The Picts are a group of Late Iron Age and Early Mediaeval Celtic people living in what is now eastern and northern Scotland.

There is an association with the distribution of brochs, place names beginning 'Pit-', for instance Pitlochry, and Pictish stones.

They are recorded from before the Roman conquest of Britain until the 10th century, when they merge with the Gaels.

They live to the north of the rivers Forth and Clyde, and speak the extinct Pictish language, thought to have been related to the Brythonic languages spoken by the Britons to the south.

They are assumed to have been the descendants of the Caledonii and other tribes named by Roman historians or found on the world map of Ptolemy.

Pictland, also known as Pictavia, gradually merges with the Gaelic kingdom of Dál Riata to form the Kingdom of Alba (Scotland).

Alba expands, absorbing the Brythonic kingdom of Strathclyde and Bernician Lothian, and by the 11th century the Pictish identity has been subsumed into the "Scots" amalgamation of peoples.Archaeology gives some impression of the society of the Picts.
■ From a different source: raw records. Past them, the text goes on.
{"formula": "InGaAsP", "sg": "No. 160", "xc": "r²SCAN+rVV10 and r²SCAN", "remark": "signs depend on the cell's orientation", "piezoelectric stress coefficient e15 [C/m²]": 0.07, "piezoelectric stress coefficient e22 [C/m²]": 0.14, "piezoelectric stress coefficient e31 [C/m²]": 0.07, "piezoelectric stress coefficient e33 [C/m²]": -0.14}
{"formula": "Mg4P6ON12", "sg": "I-43m", "xc": "r2SCAN", "remark": "signs depend on the cell's orientation", "piezoelectric stress coefficient e14 [C/m²]": 0.20}
{"formula": "KCu(CO3)F", "sg": "No. 26", "xc": "r²SCAN and HSE06", "remark": "signs depend on the cell's orientation", "piezoelectric stress coefficient e15 [C/m²]": -0.04, "piezoelectric stress coefficient e24 [C/m²]": 0.39, "piezoelectric stress coefficient e31 [C/m²]": 0.03, "piezoelectric stress coefficient e32 [C/m²]": 0.46, "piezoelectric stress coefficient e33 [C/m²]": -0.10}
{"formula": "Cr4OF11", "sg": "P2", "xc": "r²SCAN+U and HSE06", "remark": "signs depend on the cell's orientation", "piezoelectric stress coefficient e34 [C/m²]": 0.02, "piezoelectric stress coefficient e36 [C/m²]": 0.00}
{"formula": "AgCuAl2Te4", "sg": "I-42m", "xc": "r²SCAN+rVV10 and r²SCAN", "remark": "signs depend on the cell's orientation", "piezoelectric stress coefficient e14 [C/m²]": 0.02, "piezoelectric stress coefficient e36 [C/m²]": -0.01}
{"formula": "K3Ta(O2)4", "sg": "No. 121", "xc": "r2SCAN", "remark": "signs depend on the cell's orientation", "piezoelectric stress coefficient e14 [C/m²]": -0.14, "piezoelectric stress coefficient e36 [C/m²]": -0.69}
{"formula": "Ca4Ta6O19", "sg": "I23", "xc": "r2SCAN", "remark": "signs depend on the cell's orientation", "piezoelectric stress coefficient e14 [C/m²]": -0.86}
{"formula": "La2YB10O19", "sg": "No. 5", "xc": "PBEsol", "remark": "signs depend on the cell's orientation", "piezoelectric stress coefficient e14 [C/m²]": -0.10, "piezoelectric stress coefficient e16 [C/m²]": 0.06, "piezoelectric stress coefficient e21 [C/m²]": 0.06, "piezoelectric stress coefficient e22 [C/m²]": 0.37, "piezoelectric stress coefficient e23 [C/m²]": 0.04, "piezoelectric stress coefficient e25 [C/m²]": 0.00}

HSE06 gives orthorhombic Ni2Si (space group Pnma) (remark: not checked against measurements) a ballistic conductance per unit area across the (111) plane of 0.637 ×10¹⁵ S/m² and a direction-averaged specific Sharvin conductance of 0.628 ×10¹⁵ S/m².
RPA@PBEsol//r²SCAN+rVV10 gives H2O adsorbed on bare Pt(111) (coverage 0.94 per nm², intact) (remark: this method missed its lab check) an energy of adsorption, negative when adsorption is favorable of -0.28 eV.
r²SCAN+rVV10 gives the reaction Hf-O + HF → Hf-F + H-O of one molecule with one Hf-O bond in amorphous-phase Hf2Si2O5N2 (at one 2.04 Å bond picked for a low transition state, with the attacked Hf bonded to 2 N and 3 O, and the leaving O to 3 Hf at angles of 100° and 143° to the bond) (remark: a learned potential made the glass) a ZPE correction to the energy of the reactant complex (relative to the isolated molecule and pristine glass) of 0.06 eV.
rev-vdW-DF2 predicts that a single phosphorus atom substituted into the molybdenum lattice 4.6 Å beneath the (100) face (remark: this method missed its lab check on pure metals) has a substitution energy E_sub with PH3 gas minus 3/2 H2 as the P reservoir and solid Mo as the Mo reservoir of 0.10 eV.
r²SCAN + T-matrix and Boltzmann transport gives Mn_Ge in zinc-blende GeSi (ordered model, neutral, 3 unpaired electrons, 1e20 defects/cm³) (remark: this method missed its lab check; leaves out scattering by the defect's spin or reorientation; rough, as its electronic state depends on the k-points; the real, disordered material conducts heat much less well) a relative decrease in lattice thermal conductivity κ_L at 300 K of 78 % and an increase in inverse thermal conductivity at 300 K of 28 m K/kW.
B2GP-PLYP-D3(BJ)//ωB97X-D3(BJ) predicts that gas-phase NO⁺ formation via e⁻ + Rh(CO)(NO) → Rh(CO) + NO⁺ + 2e⁻ (remark: not checked against measurements) has a thermochemical threshold E_th(0 K) of 12.12 eV.
ωB97M-V//ωB97X-D3(BJ) predicts that the gas-phase dissociation ZnCl2(PH3)⁻ (in loosely held pieces) → ZnCl(PH3)⁻ (as loosely held pieces) + Cl (remark: not checked against measurements) has a ΔE_diss(0 K) of 3.35 eV.
B2GP-PLYP-D3(BJ)//ωB97X-D3(BJ) gives the reaction HCOOH(g) → HCO(g) + OH(g) (parent molecule: formic acid) (remark: not checked against measurements) a ΔE_diss(0 K) of 4.56 eV.
PBEsol ΔSCF on r²SCAN+rVV10 geometries predicts that a surface Al atom (bonded to F and 3 O; 1.6 Å below the adsorbate-free surface's top heavy atom) beside intact adsorbed AlMe2Cl on amorphous Al2O3 with 7.2 F per nm² (coverage 0.90 per nm²) (remark: its lab check passed, but had no case like this; one small patch, and a learned potential made the glass; the surface is metastable, as it has a lower form; its calibration, in a metal, may not carry over; a bond of the surface opens) has a binding energy E_b of the aluminum 2p3/2 level with respect to the vacuum level of the surface without adsorbates (calibrated to one measured line) of 80.79 eV.
ωB97M-V//ωB97X-D3(BJ) predicts that the dipolar dissociation (DD) channel e⁻ + WF2(OH) → F⁻ + [WF(OH)]⁺ + e⁻ (gas phase) (remark: not checked against measurements; a ground state's spin is unsure) has a thermochemical threshold E_th(0 K) of 9.71 eV.
RPBE-D3//r²SCAN+rVV10 gives TiCl4 on AlN(0001) with F:top-Al = 3:4 (coverage 1.00 per nm², intact) (remark: not checked against measurements; the slab has an unscreened polarization field; a bond of the surface opens) an energy of adsorption, negative when adsorption is favorable of -2.24 eV.
RPBE//rev-vdW-DF2 gives the reaction TiCpCl3* → Ti(cyclo[CCHCHCHCH])Cl3* + H* on Si-terminated C49-TiSi2(021) (axes a < c < b) (remark: this method puts whole depositions too far uphill) a reaction energy relative to isolated adsorbed species, without coadsorbate interactions of -0.66 eV.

While very little in the way of Pictish writing has survived, Pictish history since the late 6th century is known from a variety of sources, including Bede's Historia ecclesiastica gentis Anglorum, saints' lives such as that of Columba by Adomnán, and various Irish annals.

Although the popular impression of the Picts may be one of an obscure, mysterious people, this is far from being the case.

When compared with the generality of Northern, Central and Eastern Europe in Late Antiquity and the Early Middle Ages, Pictish history and society are well attested.